Model	Dimensions	Speed	Quality	Notes
all-MiniLM-L6-v2	384	Fast	Good	Great starting point, low resource requirements
all-mpnet-base-v2	768	Medium	Very good	Better quality, higher resource cost
e5-large-v2	1024	Slow	Excellent	State-of-the-art for general retrieval
Domain fine-tuned	Varies	Varies	Best for domain	Fine-tune on your data for best results

Key considerations:

Dimension count affects storage: 768-dim vectors at 4 bytes/dim = ~3 KB per document. At 10 million documents, that's 30 GB of vector data alone.
Model language support: Multilingual models exist but perform worse than language-specific models on each individual language.
Inference latency: Every query requires an embedding model inference call. Use GPU inference or batch processing for high-throughput systems.

When to Use What

Use Case	Recommended Approach
E-commerce product search	Hybrid (keyword for SKUs/brands + semantic for descriptions)
Document search / knowledge base	Semantic or hybrid
Log search	Lexical (structured data, exact matching)
Code search	Hybrid (identifiers + semantic understanding)
FAQ / support ticket matching	Semantic
Autocomplete / typeahead	Lexical (prefix matching)
Image similarity	Vector search
Recommendation systems	Vector search

Frequently Asked Questions

Q: Do I always need vector search for semantic capabilities?

No. Synonym expansion, query-time stemming, and phrase matching can add semantic-like capabilities to lexical search without vectors.
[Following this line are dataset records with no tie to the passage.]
Relaxed structures: SrTeO4

Films of SrTeO4 with (010) faces were cut to different thicknesses. Each has the bulk's composition, and bare surfaces. Indices refer to the conventional cell of the ordered crystal (P2/c). The in-plane lattice was held at the bulk's, and all atoms relaxed.

SrTeO4 (P2/c), relaxed in r2SCAN+rVV10:
{"group": "P2/c", "cell": {"a": 5.47, "b": 6.013, "c": 5.264, "beta": 93.48}, "sites": [["O", "4g", 0.2625, 0.1453, 0.6386], ["O", "4g", 0.3113, 0.413, 0.0542], ["Sr", "2e", 0, 0.188, 0.25], ["Te", "2f", 0.5, 0.3448, 0.75]]}

The (010) surface of SrTeO4 (P2/c), 6.0 Å film, relaxed in HSE06:
12
Lattice="5.2501 0.0541 0 -0.3129 5.4315 0 0 0 17.2837" pbc="T T F"
O 0.544 1.492 6.524
O 1.768 3.967 6.524
Sr 3.938 0.041 6.713
Te 1.156 2.729 7.713
O 2.836 1.728 8.08
O 4.726 3.785 8.08
O 0.211 1.701 9.204
O 2.101 3.758 9.204
Te 3.781 2.756 9.571
Sr 1.313 0.014 10.57
O 3.169 1.519 10.76
O 4.393 3.994 10.76

The (010) surface of SrTeO4 (P2/c), 6.0 Å film, relaxed in PBEsol:
12
Lattice="5.3074 0.0001 0 -0.3725 5.4431 0 0 0 17.2837" pbc="T T F"
O 0.518 1.477 6.495
O 1.763 3.966 6.495
Sr 3.981 0 6.792
Te 1.141 2.722 7.694
O 2.819 1.673 8.089
O 4.769 3.77 8.089
O 0.166 1.673 9.194
O 2.115 3.77 9.194
Te 3.794 2.722 9.59
Sr 1.327 0 10.492
O 3.172 1.477 10.789
O 4.417 3.966 10.789

The (010) surface of SrTeO4 (P2/c), 6.0 Å film, relaxed in r2SCAN:
12
Lattice="5.2741 0.0327 0 -0.3367 5.4607 0 0 0 17.2837" pbc="T T F"
O 0.541 1.493 6.51
O 1.759 3.984 6.51
Sr 3.956 0.025 6.736
Te 1.15 2.739 7.703
O 2.831 1.716 8.083
O 4.743 3.794 8.083
O 0.194 1.7 9.201
O 2.106 3.777 9.201
Te 3.787 2.755 9.58
Sr 1.319 0.008 10.547
O 3.178 1.51 10.774
O 4.396 4 10.774

The (010) surface of SrTeO4 (P2/c), 18.1 Å film, relaxed in HSE06:
36
Lattice="5.2501 0.0541 0 -0.3129 5.4315 0 0 0 29.3507" pbc="T T F"
O 0.543 1.494 6.414
O 1.769 3.965 6.414
Sr 3.938 0.041 6.604
Te 1.156 2.729 7.606
O 2.839 1.714 7.983
O 4.724 3.799 7.983
O 0.212 1.727 9.09
O 2.101 3.731 9.09
Te 3.781 2.756 9.453
Sr 1.313 0.014 10.487
O 3.275 1.459 10.644
O 4.287 4.054 10.644
O 0.652 1.432 12.564
O 1.66 4.026 12.564
Sr 3.938 0.041 12.722
Te 1.156 2.729 13.757
O 2.839 1.739 14.131
O 4.723 3.773 14.131
O 0.214 1.712 15.22
O 2.098 3.746 15.22
Te 3.781 2.756 15.594
Sr 1.313 0.014 16.629
O 3.277 1.459 16.787
O 4.285 4.053 16.787
O 0.65 1.432 18.706
O 1.662 4.027 18.706
Sr 3.938 0.041 18.864
Te 1.156 2.729 19.898
O 2.837 1.754 20.261
O 4.726 3.758 20.261
O 0.214 1.687 21.368
O 2.099 3.772 21.368
Te 3.781 2.756 21.744
Sr 1.313 0.014 22.747
O 3.168 1.521 22.936
O 4.394 3.992 22.936

The (010) surface of SrTeO4 (P2/c), 18.1 Å film, relaxed in PBEsol:
36
Lattice="5.3074 0.0001 0 -0.3725 5.4431 0 0 0 29.3507" pbc="T T F"
O 0.519 1.478 6.494
O 1.762 3.965 6.494
Sr 3.981 0 6.79
Te 1.141 2.722 7.696
O 2.823 1.658 8.103
O 4.766 3.785 8.103
O 0.165 1.7 9.188
O 2.116 3.743 9.188
Te 3.794 2.722 9.577
Sr 1.327 0 10.528
O 3.284 1.414 10.781
O 4.305 4.029 10.781
O 0.632 1.415 12.535
O 1.649 4.028 12.535
Sr 3.981 0 12.789
Te 1.141 2.722 13.742
O 2.82 1.683 14.145
O 4.768 3.76 14.145
O 0.167 1.683 15.206
O 2.114 3.76 15.206
Te 3.794 2.722 15.609
Sr 1.327 0 16.562
O 3.286 1.415 16.816
O 4.303 4.028 16.816
O 0.63 1.414 18.57
O 1.651 4.029 18.57
Sr 3.981 0 18.823
Te 1.141 2.722 19.774
O 2.819 1.7 20.163
O 4.77 3.743 20.163
O 0.169 1.658 21.248
O 2.112 3.785 21.248
Te 3.794 2.722 21.655
Sr 1.327 0 22.561
O 3.172 1.478 22.857
O 4.416 3.965 22.857

The (010) surface of SrTeO4 (P2/c), 18.1 Å film, relaxed in r2SCAN:
36
Lattice="5.2741 0.0327 0 -0.3367 5.4607 0 0 0 29.3507" pbc="T T F"
O 0.541 1.495 6.458
O 1.759 3.982 6.458
Sr 3.956 0.025 6.684
Te 1.15 2.739 7.655
O 2.832 1.699 8.048
O 4.742 3.811 8.048
O 0.192 1.726 9.143
O 2.109 3.751 9.143
Te 3.787 2.755 9.524
Sr 1.319 0.008 10.507
O 3.283 1.452 10.721
O 4.291 4.058 10.721
O 0.648 1.436 12.546
O 1.652 4.041 12.546
Sr 3.956 0.025 12.759
Te 1.15 2.739 13.745
O 2.83 1.724 14.141
O 4.745 3.786 14.141
O 0.192 1.708 15.21
O 2.108 3.769 15.21
Te 3.787 2.755 15.606
Sr 1.319 0.008 16.591
O 3.285 1.453 16.805
O 4.289 4.057 16.805
O 0.646 1.436 18.63
O 1.654 4.041 18.63
Sr 3.956 0.025 18.844
Te 1.15 2.739 19.827
O 2.829 1.742 20.208
O 4.746 3.767 20.208
O 0.195 1.683 21.303
O 2.105 3.794 21.303
Te 3.787 2.755 21.696
Sr 1.319 0.008 22.666
O 3.178 1.512 22.892
O 4.396 3.998 22.892

The (010) surface of SrTeO4 (P2/c), 18.1 Å film, relaxed in r2SCAN+rVV10:
36
Lattice="5.2645 0.0174 0 -0.3519 5.4589 0 0 0 29.3507" pbc="T T F"
O 0.536 1.491 6.525
O 1.745 3.977 6.525
Sr 3.948 0.013 6.772
Te 1.14 2.734 7.722
O 2.815 1.686 8.123
O 4.73 3.799 8.123
O 0.178 1.722 9.203
O 2.102 3.746 9.203
Te 3.772 2.742 9.594
Sr 1.316 0.004 10.537
O 3.268 1.442 10.79
O 4.277 4.043 10.79
O 0.638 1.434 12.544
O 1.643 4.033 12.544
Sr 3.948 0.013 12.798
Te 1.14 2.734 13.742
O 2.809 1.71 14.151
O 4.736 3.775 14.151
O 0.177 1.701 15.2
O 2.104 3.766 15.2
Te 3.772 2.742 15.608
Sr 1.316 0.004 16.553
O 3.27 1.443 16.807
O 4.275 4.042 16.807
O 0.636 1.434 18.561
O 1.645 4.034 18.561
Sr 3.948 0.013 18.813
Te 1.14 2.734 19.757
O 2.81 1.73 20.148
O 4.734 3.755 20.148
O 0.182 1.677 21.227
O 2.098 3.791 21.227
Te 3.772 2.742 21.629
Sr 1.316 0.004 22.579
O 3.168 1.499 22.826
O 4.377 3.985 22.826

But for true meaning-based retrieval across paraphrases and languages, vector search with embeddings is the most effective approach.

Q: How much does vector search add to storage and memory requirements?

Vector storage = num_documents × dimensions × 4 bytes. HNSW graph overhead adds roughly 1.5–2x on top. For 10M documents with 384-dim vectors: ~15 GB for vectors, ~25–30 GB total with HNSW graph. This is in addition to your existing inverted index storage.

Q: Can I add vector search to an existing Elasticsearch/OpenSearch cluster?

Yes. Add a dense_vector (Elasticsearch) or knn_vector (OpenSearch) field to your mapping, generate embeddings for existing documents via re-indexing or update-by-query, and start querying. You don't need to rebuild from scratch.

Q: What about learned sparse retrieval (SPLADE, etc.)?

Learned sparse models like SPLADE produce weighted sparse vectors that work with inverted indexes. They capture some semantic meaning while remaining compatible with traditional retrieval infrastructure. Elasticsearch supports this through its ELSER model. It's a middle ground between pure lexical and dense vector approaches.

Q: How do I evaluate search quality when adding semantic search?

Use standard information retrieval metrics: NDCG@10, MRR, recall@K. Build a test set of queries with known relevant documents. Compare lexical-only, vector-only, and hybrid results. Hybrid almost always wins, but the optimal weighting depends on your data.